WHAT TO WORK ON
Output only the lines of the entries that follow, starting at the one with "Calculated properties" and running down to the one with "DFT results", both included and unchanged.

GIVEN DATA

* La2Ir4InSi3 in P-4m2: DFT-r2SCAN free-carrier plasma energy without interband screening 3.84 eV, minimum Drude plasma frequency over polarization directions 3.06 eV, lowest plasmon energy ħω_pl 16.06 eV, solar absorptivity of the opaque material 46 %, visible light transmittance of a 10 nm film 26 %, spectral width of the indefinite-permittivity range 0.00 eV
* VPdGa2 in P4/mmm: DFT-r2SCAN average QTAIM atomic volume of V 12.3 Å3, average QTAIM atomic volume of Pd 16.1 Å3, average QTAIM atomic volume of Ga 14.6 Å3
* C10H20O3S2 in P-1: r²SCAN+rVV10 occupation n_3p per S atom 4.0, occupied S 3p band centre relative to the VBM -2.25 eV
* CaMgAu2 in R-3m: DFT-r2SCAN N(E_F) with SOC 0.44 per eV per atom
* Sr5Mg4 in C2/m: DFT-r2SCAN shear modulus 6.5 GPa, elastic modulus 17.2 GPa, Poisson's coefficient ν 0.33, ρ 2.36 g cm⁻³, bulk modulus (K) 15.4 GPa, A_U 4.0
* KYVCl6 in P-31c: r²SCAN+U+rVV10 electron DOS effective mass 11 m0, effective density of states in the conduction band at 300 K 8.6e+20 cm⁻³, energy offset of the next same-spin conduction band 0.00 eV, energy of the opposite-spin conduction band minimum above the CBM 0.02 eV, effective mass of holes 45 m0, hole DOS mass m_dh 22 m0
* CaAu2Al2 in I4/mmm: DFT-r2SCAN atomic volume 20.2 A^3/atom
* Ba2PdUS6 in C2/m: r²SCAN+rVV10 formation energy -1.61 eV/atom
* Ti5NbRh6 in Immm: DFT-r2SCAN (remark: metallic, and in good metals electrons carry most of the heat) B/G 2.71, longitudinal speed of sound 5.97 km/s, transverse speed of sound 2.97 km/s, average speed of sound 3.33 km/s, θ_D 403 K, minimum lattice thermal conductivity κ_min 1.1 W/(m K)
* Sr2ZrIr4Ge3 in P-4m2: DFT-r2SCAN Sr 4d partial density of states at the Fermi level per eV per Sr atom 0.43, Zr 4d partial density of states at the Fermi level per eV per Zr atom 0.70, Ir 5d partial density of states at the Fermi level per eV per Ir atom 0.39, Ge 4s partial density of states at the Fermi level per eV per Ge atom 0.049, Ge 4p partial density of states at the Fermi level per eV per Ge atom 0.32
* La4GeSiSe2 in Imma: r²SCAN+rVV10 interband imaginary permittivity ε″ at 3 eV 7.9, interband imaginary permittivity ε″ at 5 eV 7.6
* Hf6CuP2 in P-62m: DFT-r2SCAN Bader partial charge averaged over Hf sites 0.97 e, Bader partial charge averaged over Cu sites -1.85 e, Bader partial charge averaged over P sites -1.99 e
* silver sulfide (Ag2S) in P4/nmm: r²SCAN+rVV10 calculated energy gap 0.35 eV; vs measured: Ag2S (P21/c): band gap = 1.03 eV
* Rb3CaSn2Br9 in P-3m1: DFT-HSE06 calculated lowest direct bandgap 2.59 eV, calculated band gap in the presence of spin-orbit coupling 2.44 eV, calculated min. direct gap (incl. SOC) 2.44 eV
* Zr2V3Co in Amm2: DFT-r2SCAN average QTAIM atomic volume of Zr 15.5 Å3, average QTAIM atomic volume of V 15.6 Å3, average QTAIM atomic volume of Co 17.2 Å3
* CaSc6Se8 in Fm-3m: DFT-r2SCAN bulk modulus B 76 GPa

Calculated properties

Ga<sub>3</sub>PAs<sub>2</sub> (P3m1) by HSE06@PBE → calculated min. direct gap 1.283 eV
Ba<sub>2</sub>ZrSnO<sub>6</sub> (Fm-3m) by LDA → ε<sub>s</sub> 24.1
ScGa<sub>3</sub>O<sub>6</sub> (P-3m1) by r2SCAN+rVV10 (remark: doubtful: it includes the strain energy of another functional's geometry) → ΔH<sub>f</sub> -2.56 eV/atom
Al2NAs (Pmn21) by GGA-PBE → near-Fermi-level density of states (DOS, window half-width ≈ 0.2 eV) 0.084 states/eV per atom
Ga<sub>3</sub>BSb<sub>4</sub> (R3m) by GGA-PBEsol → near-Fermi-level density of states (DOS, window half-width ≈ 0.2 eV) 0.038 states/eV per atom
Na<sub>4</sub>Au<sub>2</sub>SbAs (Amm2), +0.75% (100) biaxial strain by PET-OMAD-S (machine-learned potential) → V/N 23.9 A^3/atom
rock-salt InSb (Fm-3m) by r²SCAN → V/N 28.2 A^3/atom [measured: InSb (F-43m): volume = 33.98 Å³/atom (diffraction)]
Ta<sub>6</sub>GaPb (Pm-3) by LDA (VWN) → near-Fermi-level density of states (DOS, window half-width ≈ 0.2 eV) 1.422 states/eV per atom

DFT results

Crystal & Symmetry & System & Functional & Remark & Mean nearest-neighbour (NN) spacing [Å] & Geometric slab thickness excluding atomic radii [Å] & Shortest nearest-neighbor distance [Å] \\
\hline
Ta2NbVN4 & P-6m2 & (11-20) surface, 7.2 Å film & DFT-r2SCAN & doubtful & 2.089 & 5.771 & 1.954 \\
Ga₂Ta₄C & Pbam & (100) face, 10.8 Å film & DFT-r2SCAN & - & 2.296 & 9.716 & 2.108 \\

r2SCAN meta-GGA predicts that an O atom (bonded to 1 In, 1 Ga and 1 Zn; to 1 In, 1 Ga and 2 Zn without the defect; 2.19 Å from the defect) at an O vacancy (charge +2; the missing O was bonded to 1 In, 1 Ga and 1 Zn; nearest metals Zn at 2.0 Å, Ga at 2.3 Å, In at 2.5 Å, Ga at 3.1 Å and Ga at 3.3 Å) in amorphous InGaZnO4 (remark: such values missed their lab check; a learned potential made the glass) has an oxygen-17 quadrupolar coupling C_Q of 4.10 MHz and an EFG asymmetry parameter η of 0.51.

RESULT OF THIS TASK
Calculated properties

Ga<sub>3</sub>PAs<sub>2</sub> (P3m1) by HSE06@PBE → calculated min. direct gap 1.283 eV
Ba<sub>2</sub>ZrSnO<sub>6</sub> (Fm-3m) by LDA → ε<sub>s</sub> 24.1
ScGa<sub>3</sub>O<sub>6</sub> (P-3m1) by r2SCAN+rVV10 (remark: doubtful: it includes the strain energy of another functional's geometry) → ΔH<sub>f</sub> -2.56 eV/atom
Al2NAs (Pmn21) by GGA-PBE → near-Fermi-level density of states (DOS, window half-width ≈ 0.2 eV) 0.084 states/eV per atom
Ga<sub>3</sub>BSb<sub>4</sub> (R3m) by GGA-PBEsol → near-Fermi-level density of states (DOS, window half-width ≈ 0.2 eV) 0.038 states/eV per atom
Na<sub>4</sub>Au<sub>2</sub>SbAs (Amm2), +0.75% (100) biaxial strain by PET-OMAD-S (machine-learned potential) → V/N 23.9 A^3/atom
rock-salt InSb (Fm-3m) by r²SCAN → V/N 28.2 A^3/atom [measured: InSb (F-43m): volume = 33.98 Å³/atom (diffraction)]
Ta<sub>6</sub>GaPb (Pm-3) by LDA (VWN) → near-Fermi-level density of states (DOS, window half-width ≈ 0.2 eV) 1.422 states/eV per atom

DFT results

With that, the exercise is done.